What I mean is a discrete event simulator that models the hosts and the
networks and run hadoop algorithms for some synthetic workload. Something
similar to network simulators (for example, ns2).

If such as tool is available, I was hoping to use it for:
a. Getting a general sense of how the HDFS and MapReduce algorithms work.
For example, if I were to store 1TB data over 100 nodes, how would the
blocks get distributed.
b. Use the simulation to optimize my configuration parameters. For example,
the relationship between performance and number of cluster node, or number
of replicas, and so on.

The need for point b. above is to be able to study/analyze the performance
without (or before) actually running the algorithms on an actual cluster.

Thanks in advance,
Maneesh

PS: I apologize if this question has been asked earlier. I could not seem to
locate the search feature in the mailing list archive.

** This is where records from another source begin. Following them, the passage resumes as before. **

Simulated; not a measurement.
{"formula": "GaBO3", "space_group": "R-3c", "property": "surface energy and band edges", "of": {"face": "(1 0 -1 1)", "termination": "half a plane of Ga, with O at 0.19 Å beneath it as cut"}, "method": {"name": "r²SCAN on a slab, with HSE06 for the band edges that are marked so", "program": "dft", "known_error": "In our tests on ten faces, ionisation energies were on average 0.4 eV off in HSE06 and 0.8 in r²SCAN, and up to 1.1 and 1.7 too low (MgO), and seven faces' affinities 0.3 and 0.4 eV off on average, and up to 0.9 and 1.2; the surface energy is untested."}, "notes": ["The band edges are the crystal's own, and leave out the face's states in the gap.", "The cut leaves half of one plane on each side, and a face that ends in a whole plane can have very different values.", "The cut breaks 13.4 Ga–O (1.99 Å) and 8.9 B–O (1.38 Å) bonds per nm², for the two new faces together.", "The slab is bare and stoichiometric. A learned potential (PET-OMat) chose its cut and starting positions, from which r²SCAN relaxed it, with its middle held. A reconstruction may have been missed.", "The remaining notes are on the crystal's structure and ground state.", "The gap in r²SCAN is typically 20 to 30% too narrow, by our tests."], "caution": "Some of these results are doubtful; see the notes after them.", "values": {"surface_energy_J_per_m2": 1.39, "ionisation_energy_eV": 8.84, "electron_affinity_eV": 3.8, "ionisation_energy_hse06_eV": 9.71, "electron_affinity_hse06_eV": 3.45, "gap_at_face_eV": 4.23, "filled_surface_states_above_valence_top_eV": 0.7, "empty_surface_states_below_conduction_bottom_eV": 0.11, "tensile_surface_stress_averaged_over_directions_N_per_m": 0.1, "outer_atoms_move_out_from_slab_middle_A": {"Ga": -0.23}}, "structure": {"cell": {"a": 4.572, "c": 14.198}, "sites": [["Ga", "6b", 0, 0, 0], ["B", "6a", 0, 0, 0.25], ["O", "18e", 0.301, 0, 0.25]], "relaxed_in": "r²SCAN", "starting_structure": "a measured one from the Crystallography Open Database", "slab": {"atoms": 100, "thickness_A": 19.1, "surface_cell": {"a": 5.42, "b": 8.44, "gamma": 100.7}}}, "ground_state": {"method": "r²SCAN", "program": "dft", "energy_above_hull_meV_per_atom": 0, "magnetic_order": "none"}, "notes_on_the_results": {"notes": ["Relaxing forms new B–O bonds of 1.36 Å in place of severed ones.", "It moves O atoms by up to 2.4 Å, so the values are of a face that has rearranged, and may no longer end as it was cut.", "Another cut of this face gives 1.45 J/m²."]}, "run_times": {"this_property": ["The learned potential PET-OMat, first guess at the structure, which DFT may not use (10 atoms): 9 s on 4 vCPUs (Intel Xeon).", "The learned potential PET-OMat, screening and relaxations of candidate slabs, 3 runs (at most 128 atoms): from 83 s (1 face) to 11 min (13 faces) on 16 vCPUs (AMD EPYC), summing to 15 min.", "r²SCAN relaxation in a fixed cell (40 atoms, 12 k-points, cell with vacuum, 6 steps): 30 s on 4 vCPUs (Intel Xeon 6975P-C).", "r²SCAN single point, 2 runs: 14 s (10 atoms, 150 k-points) and 15 s (40 atoms, 15 k-points, cell with vacuum) on 4 vCPUs.", "r²SCAN relaxation in a fixed cell, 7 runs (cell with vacuum): from 10 s (30 atoms, 12 k-points, 6 steps) to 67 s (100 atoms, 8 k-points, 7 steps) on 16 vCPUs (Intel Xeon), summing to 3.7 min.", "r²SCAN single point, 8 runs (cell with vacuum): from 12 s (30 atoms, 20 k-points) to 46 s (100 atoms, 15 k-points) on 16 vCPUs (Intel Xeon), summing to 3.3 min.", "r²SCAN single point, 6 runs: from 9 s (10 atoms, 140 k-points) to 30 s (60 atoms, 6 k-points, cell with vacuum) on 4 vCPUs (Intel Xeon), summing to 2.0 min.", "r²SCAN single point with band energies, 4 runs (cell with vacuum): from 50 s (60 atoms, 15 k-points, bands at 22 k-points) to 95 s (100 atoms, 15 k-points, bands at 18 k-points) on 16 vCPUs (Intel Xeon), summing to 5.0 min.", "r²SCAN single point with band energies, 2 runs (10 atoms, bands at 1 k-point): 4 s (4×4×4 k-mesh) and 5 s (108 k-points) on 4 vCPUs (Intel Xeon).", "HSE06 single point with band energies (10 atoms, 4×4×4 k-mesh, bands at 1 k-point): 6 s on 16 vCPUs (AMD EPYC 9R45).", "HSE06 single point, 4 runs (cell with vacuum): from 60 s (30 atoms, 9 k-points) to 2.4 min (60 atoms, 6 k-points) on 16 vCPUs (Intel Xeon), summing to 5.8 min.", "Together these used 8.9 vCPU-hours.", "These runs were for 4 cuts of its faces together."]}}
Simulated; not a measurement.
{"material": "amorphous Si₈₃Sr₁₇ oxynitride with 63% N", "family": "silicate glasses and oxynitrides", "design": {"base": "Si", "second": "Sr", "second_percent": 17, "third": null, "third_percent": 0, "fourth": null, "fourth_percent": 0, "nitrogen": 63}, "nominal_atomic_percent": {"N": 36.66, "O": 21.53, "Si": 34.7, "Sr": 7.11}, "method": "The learned potential PET-MAD-S 1.6 cooled 6 melts of about 98 atoms (starting temperature 3700 to 4300 K) at 81 to 94 K/ps, with its pressure corrected to DFT's, to 45% of their starting temperature, and then to 300 K in a few ps. r²SCAN+rVV10 then relaxed each glass's atoms and volume at 0 K. Springs kept the hot anions from pairing. So fast a quench leaves more disorder than a real glass has, and the composition may really crystallise or unmix. VASP then calculated the cells in r²SCAN+rVV10 at one k-point, without spin. A cell counts as relaxed if no force is over 0.15 eV/Å. A learned potential proposes how the ions follow a strain or a field, and directions in which it slides are pinned. That can leave one cell's modulus a fifth too high. The moduli are Voigt's averages, an upper bound. Neighbours are counted within 1.32 times the cation's usual distance to its three nearest anions, and their means are over the cations. The mean bond length averages each kind of bond's median. The formation energy is from the elements' crystals and molecules, whose runs had their own cutoff and k-meshes, with no correction. The electrons' responses are plain r²SCAN's. The spectrum is of independent electrons on a finer mesh, with the empty bands raised by HSE06's shift. Tauc's line is fitted where α is 30,000 to 200,000 per cm, and no gap is given where it ends well below the cells' lowest transitions. The index is at 633 nm, from ε∞ in a finite field, with that spectrum's dispersion.", "check_against_measurements": {"summary": "Against measurements on dense films and bulk glasses of oxides and oxynitrides, this method's mean error, and its root-mean-square error in a change, were: density 1% low and 5% (45 cases); Young's modulus 18% low and 21% (29 cases); index 1% high and 3% (34 cases); dielectric constant κ 3% low and 37% (76 cases); Tauc gap 13% low and 23% (31 cases, and 1 with no value). Over amorphous materials of all sorts, they were 1% high and 2% for 50 bond lengths, and 1% high and 13% for 53 coordination numbers. No formation energy or thermal conductivity was compared.", "properties": {"density": {"bar": "met", "least_change_taken_as_resolved": "12%"}, "Young's modulus": {"bar": "missed, with an error in a change of 21% (23% among films), against a bar of 11% and 64% for predicting no change", "least_change_taken_as_resolved": "26%"}, "refractive index": {"bar": "missed, with an error in a change of 4.1% among films, against a bar of 3.5% and 19% for predicting no change", "least_change_taken_as_resolved": "7%"}, "dielectric constant κ": {"bar": "missed, with an error in a change of 37% (45% among films), against a bar of 15% and 90% for predicting no change", "least_change_taken_as_resolved": "45%"}, "Tauc gap": {"bar": "missed, with an error in a change of 23%, against a bar of 9% and 39% for predicting no change", "least_change_taken_as_resolved": "26%"}, "mean bond length": {"bar": "missed, with an error in a change of 2.7% among films, against a bar of 2% and 22% for predicting no change", "least_change_taken_as_resolved": "4%"}, "mean coordination number": {"bar": "missed, with an error in a change of 13% (15% among films), against a bar of 10% and 69% for predicting no change", "least_change_taken_as_resolved": "17%"}}}, "density_g_per_cm3": {"mean": 3.19, "standard_error": 0.029, "cells": 6}, "youngs_modulus_gpa": {"mean": 143.828, "standard_error": 7.288, "cells": 6}, "refractive_index": {"mean": 1.858, "standard_error": 0.009, "cells": 4}, "static_dielectric_constant": {"mean": 8.739, "standard_error": 0.223, "cells": 4}, "tauc_gap_ev": {"mean": 4.712, "standard_error": 0.111, "cells": 4}, "mean_coordination": {"mean": 4.496, "standard_error": 0.053, "cells": 6}, "mean_bond_length_angstrom": {"mean": 1.977, "standard_error": 0.006, "cells": 6}, "formation_energy_ev_per_atom": {"mean": -1.793, "standard_error": 0.007, "cells": 6}, "reuss_lower_bound_on_youngs_modulus_gpa": 137.146, "neighbours": {"N": {"Si": {"number": 2.667, "median_distance_angstrom": 1.728}, "Sr": {"number": 0.792, "median_distance_angstrom": 2.762}}, "O": {"Si": {"number": 1.857, "median_distance_angstrom": 1.65}, "Sr": {"number": 0.992, "median_distance_angstrom": 2.66}}, "Si": {"N": {"number": 2.824, "median_distance_angstrom": 1.728}, "O": {"number": 1.147, "median_distance_angstrom": 1.65}}, "Sr": {"N": {"number": 4.071, "median_distance_angstrom": 2.762}, "O": {"number": 2.976, "median_distance_angstrom": 2.66}}}, "spectrum": {"note": "Near and below the gap it includes the defect states that so fast a quench leaves.", "photon_energy_ev": [3.7, 4.2, 4.7, 5.2, 5.7, 6.2, 6.7, 7.2, 7.7], "epsilon_2": [0.0, 0.021, 0.052, 0.161, 0.362, 0.742, 1.273, 1.775, 2.321]}, "notes_on_the_results": {"remarks": ["HSE06's highest filled and lowest empty levels at Γ, which may be a defect's, lie 3.92, 4.09, 3.85, 4.14 eV apart in the cells. It puts the six levels on each side of the gap 0.93 eV further apart, on average, than r²SCAN does.", "Tauc's line is fitted to the cells' mean r²SCAN spectrum of independent electrons, raised by that much, where α is 30,000 to 200,000 cm⁻¹. α first reaches 10,000 cm⁻¹ at 4.85 eV and 100,000 cm⁻¹ at 6.20 eV.", "The cells' own indices are 1.857, 1.857, 1.836, 1.880, and those cells' mean density is 3.201 g/cm³."]}, "run_times": ["melt and quench on the learned potential PET-MAD-S 1.6 (with VASP's single points, to correct its pressure), 6 runs (98 atoms): 2,588 to 6,222 s each on 4 vCPUs (AMD EPYC, Intel Xeon).", "r²SCAN+rVV10 relaxation in VASP, 6 runs (98 atoms): 203 to 602 s each on 16 vCPUs (AMD EPYC).", "r²SCAN response to a field in VASP, 4 runs (98 atoms): 977 to 1,237 s each on 16 vCPUs (AMD EPYC, Intel Xeon).", "r²SCAN+rVV10 force constants in VASP, 4 runs (98 atoms): 437 to 804 s each on 16 vCPUs (AMD EPYC, Intel Xeon).", "r²SCAN+rVV10 elastic constants in VASP, 6 runs (98 atoms): 571 to 799 s each on 16 vCPUs (AMD EPYC, Intel Xeon).", "HSE06 levels in VASP, 4 runs (98 atoms): 126 to 181 s each on 16 vCPUs (AMD EPYC).", "r²SCAN optical spectrum in VASP, 4 runs (98 atoms): 369 to 666 s each on 16 vCPUs (AMD EPYC, Intel Xeon)."]}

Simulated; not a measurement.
{"formula": "Ba2OSe", "space_group": "P4/nmm", "property": "infrared spectrum", "method": {"name": "r²SCAN+rVV10, from the harmonic vibrations at Γ and the Born charges, with the response to a field in r²SCAN", "program": "dft", "known_error": "In our tests of r²SCAN on 200 measured infrared and Raman lines of 41 crystals, half of the frequencies were within 1.6% and nine in ten within 7%, soft ones worst, but no intensity was compared with a measurement."}, "notes": ["By symmetry, the optical modes are 3A1g + B1g + 4Eg, seen in Raman spectra alone; and 3A2u + 3Eu, seen in infrared spectra alone.", "Only a few kinds of bond are examined in naming a mode's motion, so it may also stretch others.", "The lines are at their harmonic, transverse frequencies. Stability away from Γ wasn't calculated. Intensities are areas, averaged over directions and for a mole of the formula as it's written. A relative one has the largest as 100, and is null where symmetry forbids the line. Brackets give the direction of the field that is absorbed. Only the main shares of the kinetic energy are given.", "The remaining notes are on the crystal's structure and ground state.", "The gap in r²SCAN+rVV10 is typically 20 to 30% too narrow, by our tests."], "structure": {"origin_choice": 2, "cell": {"a": 4.903, "c": 9.677}, "sites": [["Ba", "2a", 0.75, 0.25, 0], ["Ba", "2c", 0.25, 0.25, 0.3445], ["O", "2c", 0.25, 0.25, 0.0948], ["Se", "2c", 0.25, 0.25, 0.6996]], "relaxed_in": "r²SCAN+rVV10", "starting_structure": "a calculated one from the Alexandria database"}, "values": {"infrared_active_lines": 6, "strongest_line_cm-1": 252, "its_intensity_km_per_mol": 1045, "total_intensity_km_per_mol": 2109, "highest_polar_longitudinal_frequency_cm-1": 457, "lines": [{"frequency_cm-1": 38, "symmetry": "Eg", "relative_intensity": null, "raman_active": true, "kinetic_energy": "Ba 61%, Se 37%"}, {"frequency_cm-1": 55, "symmetry": "B1g", "relative_intensity": null, "raman_active": true, "kinetic_energy": "Ba 100%"}, {"frequency_cm-1": 55, "symmetry": "Eu (⊥ c)", "relative_intensity": 0, "raman_active": false, "kinetic_energy": "Ba 93%"}, {"frequency_cm-1": 74, "symmetry": "Eu (⊥ c)", "relative_intensity": 31, "raman_active": false, "kinetic_energy": "Se 73%, Ba 27%"}, {"frequency_cm-1": 79, "symmetry": "Eg", "relative_intensity": null, "raman_active": true, "kinetic_energy": "Se 55%, Ba 44%"}, {"frequency_cm-1": 86, "symmetry": "A2u (∥ c)", "relative_intensity": 10, "raman_active": false, "kinetic_energy": "Se 70%, Ba 30%"}, {"frequency_cm-1": 99, "symmetry": "A1g", "relative_intensity": null, "raman_active": true, "kinetic_energy": "Se 91%"}, {"frequency_cm-1": 114, "symmetry": "Eg", "relative_intensity": null, "raman_active": true, "kinetic_energy": "Ba 79%"}, {"frequency_cm-1": 117, "symmetry": "A1g", "relative_intensity": null, "raman_active": true, "kinetic_energy": "Ba 87%"}, {"frequency_cm-1": 147, "symmetry": "A2u (∥ c)", "relative_intensity": 3, "raman_active": false, "kinetic_energy": "Ba 92%"}, {"frequency_cm-1": 243, "symmetry": "Eg", "relative_intensity": null, "raman_active": true, "kinetic_energy": "O 83%, Ba 16%", "motion": "stretches Ba–O"}, {"frequency_cm-1": 252, "symmetry": "Eu (⊥ c)", "relative_intensity": 100, "raman_active": false, "kinetic_energy": "O 93%", "motion": "stretches Ba–O"}, {"frequency_cm-1": 381, "symmetry": "A2u (∥ c)", "relative_intensity": 57, "raman_active": false, "kinetic_energy": "O 96%", "motion": "stretches Ba–O"}, {"frequency_cm-1": 409, "symmetry": "A1g", "relative_intensity": null, "raman_active": true, "kinetic_energy": "O 95%", "motion": "stretches Ba–O"}]}, "ground_state": {"method": "r²SCAN+rVV10", "program": "dft", "energy_above_hull_meV_per_atom": 29, "magnetic_order": "none"}, "notes_on_the_results": {"notes": ["The Born charges, as means over directions and each element's atoms, are 2.69 for Ba, −2.94 for O and −2.43 for Se."]}, "run_times": {"this_property": ["r²SCAN+rVV10 finite-difference Γ-point phonons with their ground state (8 atoms, 64 k-points): 55 s on 16 vCPUs (Intel Xeon).", "r²SCAN DFPT permittivity and Born charges with their ground state (8 atoms, 64 k-points, further k-points of its own for the field's response): 23 s on 4 vCPUs (AMD EPYC).", "Together these used 16 vCPU-minutes."]}}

RE: Hadoop Discrete Event Simulator

Posted by Je...@shell.com.
Maneesh, 

You may want to check this out

https://issues.apache.org/jira/browse/HADOOP-5005

-----Original Message-----
From: maneesh varshney [mailto:mvarshney@gmail.com] 
Sent: Monday, July 18, 2011 8:09 PM
To: common-user@hadoop.apache.org
Subject: Hadoop Discrete Event Simulator

Hello,

Perhaps somebody can point out if there have been efforts to "simulate"
Hadoop clusters.

What I mean is a discrete event simulator that models the hosts and the
networks and run hadoop algorithms for some synthetic workload.
Something
similar to network simulators (for example, ns2).

If such as tool is available, I was hoping to use it for:
a. Getting a general sense of how the HDFS and MapReduce algorithms
work.
For example, if I were to store 1TB data over 100 nodes, how would the
blocks get distributed.
b. Use the simulation to optimize my configuration parameters. For
example,
the relationship between performance and number of cluster node, or
number
of replicas, and so on.

The need for point b. above is to be able to study/analyze the
performance
without (or before) actually running the algorithms on an actual
cluster.

Thanks in advance,
Maneesh

PS: I apologize if this question has been asked earlier. I could not
seem to
locate the search feature in the mailing list archive.